### PROBLEM STATEMENT
What is wanted is the line holding "First-principles data" and every later line through the end of the entries, set down exactly.

### WORKING DATA
+++

{"compound": "cubic La2FeAlO6", "space_group": "Fm-3m, no. 225", "method": "PBEsol", "remark": "doubtful", "theoretical density [g/cc]": 6.748, "length of lattice vector a [Å]": 7.660, "avg. NN distance at the Fe site (6 neighbors) [Å]": 1.963}
{"compound": "cubic TiAgAl2", "space_group": "Fm-3m, no. 225", "method": "PBE", "theoretical density [g/cc]": 5.289, "average nearest-neighbor distance [Å]": 2.776, "length of lattice vector a [Å]": 6.410, "avg. NN distance at the Ag site (12 neighbors) [Å]": 2.919}
{"compound": "tetragonal VTiCoSi2", "space_group": "I-4m2, no. 119", "method": "PBE", "theoretical density [g/cc]": 5.000, "average nearest-neighbor distance [Å]": 2.434, "length of lattice vector a [Å]": 3.559, "unit-cell parameter c [Å]": 11.22, "avg. NN distance at the V site (16 neighbors) [Å]": 3.040}
{"compound": "2H-WSe2", "space_group": "P63/mmc", "method": "rVV10", "theoretical density [g/cc]": 8.791, "average nearest-neighbor distance [Å]": 2.580, "length of lattice vector a [Å]": 3.360, "unit-cell parameter c [Å]": 13.21, "avg. NN distance at the Se site (3 neighbors) [Å]": 2.580, "measured": "density = 9 g/cm³ (hexagonal), a = 3.282, c = 12.96 Å (2H hexagonal, quoted from earlier work)"}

First-principles data

[DFT-r2SCAN] orthorhombic lithium lanthanum cadmium phosphide LiLaCdP2 (space group Pmmm): bulk modulus = 65 GPa
[SevenNet-0+D3(BJ) (machine-learned potential)] BiGaO3 (space group R-3) (remark: doubtful: it relaxed to a cell whose proportions differ from the given one's by over 8%): bulk modulus = 94 GPa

+++

### TASK ANSWER
First-principles data

[DFT-r2SCAN] orthorhombic lithium lanthanum cadmium phosphide LiLaCdP2 (space group Pmmm): bulk modulus = 65 GPa
[SevenNet-0+D3(BJ) (machine-learned potential)] BiGaO3 (space group R-3) (remark: doubtful: it relaxed to a cell whose proportions differ from the given one's by over 8%): bulk modulus = 94 GPa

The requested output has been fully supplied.